Details
-
Type:
Bug
-
Status: Open
-
Priority:
Medium
-
Resolution: Unresolved
-
Affects Version/s: None
-
Fix Version/s: None
-
Component/s: cf-execd
-
Labels:None
Description
After weeks of searching, I figured out why cf-execd would occasionally stop running on my /laptop/:
At each iteration of @ScheduleRun()@, it would try to reset all classes and then call @DetectEnvironment()@ (cf-execd.c:532) , which, in turn, would call @GetInterfacesInfo(ctx);@ (sysinfo.c:2692) . But the latter, would just call @exit(FAILURE)@ if network interfaces cannot be read from the system!
(actually, this problem seemed to be happening when my machine goes into suspend/resume, freezing the network services. Linux kernel π = 3,14)
This would totally stop cf-engine from running on the system, I would have to restart cf-execd manually.
To my horror, I also noticed that this ScheduleRun would in fact run an expensive evaluation of classes both in the RELOAD_FULL case and when no promises have changed at all. Why do we need to load monitor promises in execd?

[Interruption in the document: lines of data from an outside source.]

First-principles data

Fe6CoSi (P4/mmm), (110) in-plane biaxial strain of +0.5% / DFT (PBEsol) / lattice parameter a: 3.939 angstrom / cell length c: 5.576 angstrom / density ρ: 8.104 g cm⁻³ / average nearest-neighbor distance: 2.413 angstrom / shortest Si nearest-neighbour distance: 2.413 angstrom / first-shell Si bond distance (max.): 2.413 angstrom
Ti3Pd2PtGe2Si (Amm2) / MS-B86bl / R at 589 nm: 44.61 % / refractive index at 589 nm: 3.502 / imaginary part of the refractive index at 589 nm: 2.241 / refractive index at 193 nm: 1.707 / imaginary part of the refractive index at 193 nm: 2.087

Q: What does MACE-MPA-0 (machine-learned potential) give for trigonal GaAl$_{2}$ (P$\bar{3}$m1) (under +1.5% shear between [1$\bar{1}$00] and [0001])?
A: The strain energy is -0.489 meV atom⁻¹ and the τ is -0.301 GPa.

Q: What does PET-OMat-S (machine-learned potential) give for trigonal Ta$_{2}$NbMoCo$_{8}$ (P3m1) (biaxially strained by +2.4% in the (0001) plane, cell otherwise fixed)?
A: The strain energy is 20.88 meV atom⁻¹ and the ⟨σ$_{∥}$⟩ (tension positive) is 10.53 GPa.

Task: estimate the DFT-LDA result for hexagonal boron nitride (P$\bar{6}$m2) (under uniaxial strain of -0.5% in the [11$\bar{2}$0] direction).
Answer: strain energy 0.593 meV atom⁻¹ and σ (uniaxial, tension positive) -4.538 GPa

Q: What does AM05 give for tetragonal ordered Zr$_{0.5}$Hf$_{0.5}$O$_{2}$ (P$\bar{4}$m2) (-1% isotropic strain within the (001) plane)?
A: The strain energy is 4.266 meV atom⁻¹ and the ⟨σ$_{∥}$⟩ (tension positive) is -5.944 GPa.

Q: What does DFT (PBEsol) give for trigonal Ga$_{5}$AlN$_{6}$ (P3m1) (+1.2% isotropic strain within the (0001) plane)?
A: The strain energy is 4.152 meV atom⁻¹ and the ⟨σ$_{∥}$⟩ (tension positive) is 4.988 GPa.

Q: What does DFT (PBEsol) give for tetragonal ordered Ga$_{0.125}$Al$_{0.875}$As (P$\bar{4}$m2) (+3% isotropic strain within the (001) plane)?
A: The strain energy is 13.00 meV atom⁻¹ and the ⟨σ$_{∥}$⟩ (tension positive) is 2.945 GPa.

Task: estimate the DFT (PBE) result for tetragonal ordered PbTe$_{0.5}$S$_{0.5}$ (P4/mmm) (under +1.8% shear between [110] and [001]).
Answer: strain energy 0.484 meV atom⁻¹ and τ 0.275 GPa

Task: estimate the DFT (PBEsol) result for rhombohedral ordered In$_{0.5}$Ga$_{1.5}$O$_{3}$ (R3) (-0.8% isotropic strain within the (0001) plane).
Answer: strain energy 1.940 meV atom⁻¹ and ⟨σ$_{∥}$⟩ (tension positive) -3.432 GPa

Computed values

crystal	symmetry	case	method	result
CuGaSeTe	I212121	-	DFT (LDA)	a-axis lattice constant 5.722 angstrom; lattice parameter b 5.734 angstrom; length of lattice vector c 11.36 angstrom
monoclinic GaAl3As2SbP	Pm	Mg atom occupying a Ga lattice site (MgGa), 1 out of 4	DFT-PBEsol	a-axis lattice constant 7.106 angstrom; lattice parameter b 3.979 angstrom; length of lattice vector c 7.139 angstrom; average bond length at the dopant site (4 nearest neighbors) 2.612 angstrom; relative change in mean atomic volume 0.499 %
orthorhombic In4P3As	Amm2	S atom occupying an As lattice site (SAs), 1 out of 4	DFT-PBE	a-axis lattice constant 4.262 angstrom; lattice parameter b 8.480 angstrom; length of lattice vector c 12.02 angstrom; average bond length at the dopant site (4 nearest neighbors) 2.660 angstrom; relative change in mean atomic volume 0.426 %
monoclinic In3Ga2Te3Se2	C2/m	Br atom occupying a Se lattice site (BrSe), with 25% bromine	DFT-PBE	a-axis lattice constant 13.57 angstrom; lattice parameter b 6.050 angstrom; length of lattice vector c 9.597 angstrom; average bond length at the dopant site (6 nearest neighbors) 3.192 angstrom; relative change in mean atomic volume 3.193 %
tetragonal NbVO4	I41md	-	DFT-PBEsol	a-axis lattice constant 6.625 angstrom; length of lattice vector c 5.888 angstrom
orthorhombic CaCeZr2O7	Imma	Sb atom occupying a Zr lattice site (SbZr) (site 2 of 2), 1 out of 8	DFT-PBE	a-axis lattice constant 7.477 angstrom; lattice parameter b 7.580 angstrom; length of lattice vector c 10.62 angstrom; average bond length at the dopant site (6 nearest neighbors) 1.990 angstrom; relative change in mean atomic volume 0.350 %
orthorhombic Zr4CrN5	Immm	-	DFT-PBEsol	a-axis lattice constant 3.169 angstrom; lattice parameter b 4.510 angstrom; length of lattice vector c 15.73 angstrom; ρ 7.192 g cm⁻³; average nearest-neighbor distance 2.206 angstrom; smallest interatomic separation 2.149 angstrom
rhombohedral HfZrCN	R3m	Bi atom occupying a Zr lattice site (BiZr), with 14.3% bismuth	DFT-PBE	a-axis lattice constant 3.297 angstrom; length of lattice vector c 16.19 angstrom; average bond length at the dopant site (6 nearest neighbors) 2.466 angstrom; relative change in mean atomic volume 2.547 %
tetragonal WRe2O9	P4/mmm	N atom occupying an O lattice site (NO) (site 1 of 4), with 5.56% nitrogen	DFT-r2SCAN	a-axis lattice constant 3.781 angstrom; length of lattice vector c 11.41 angstrom; average bond length at the dopant site (2 nearest neighbors) 1.868 angstrom; relative change in mean atomic volume 0.757 %
tetragonal Ga2S2Te	I41md	Ge atom occupying a Ga lattice site (GeGa), 1 out of 12	DFT-r2SCAN	a-axis lattice constant 7.159 angstrom; length of lattice vector c 10.22 angstrom; average bond length at the dopant site (4 nearest neighbors) 2.516 angstrom; relative change in mean atomic volume 0.458 %
monoclinic TiSn3S4Se4	Cm	-	DFT-r2SCAN	a-axis lattice constant 12.64 angstrom; lattice parameter b 7.569 angstrom; length of lattice vector c 7.395 angstrom; angle between the a and c axes of the conventional cell 123.0 °
GeSb2STe3	-	two-dimensional structure	DFT-PBEsol	a-axis lattice constant 4.117 angstrom; lattice parameter b 7.121 angstrom; average nearest-neighbor distance 2.856 angstrom; thickness between the outermost atoms 10.39 angstrom; S–neighbour distance averaged over the 6 closest atoms 2.852 angstrom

Why do we need to re-evaluate the system hostname, CPU classes etc every 5min, considering that the forked cf-agent will repeat that detection?
Please comment the patch I have here:
https://github.com/xrg/cfengine-core/tree/xrg-3.6-rfc-execd
Can we keep the classes loaded (not re-evaluate) throughout the life of cf-execd process, like in that patch?
Ideally, I would even remove the "interfaces" classes, but these would break the /subject/ of cf-execd's mails, suppressing some previous functionality. But, IPv4 address has proven to be inadequate for identifying a host (in favour of PK hash).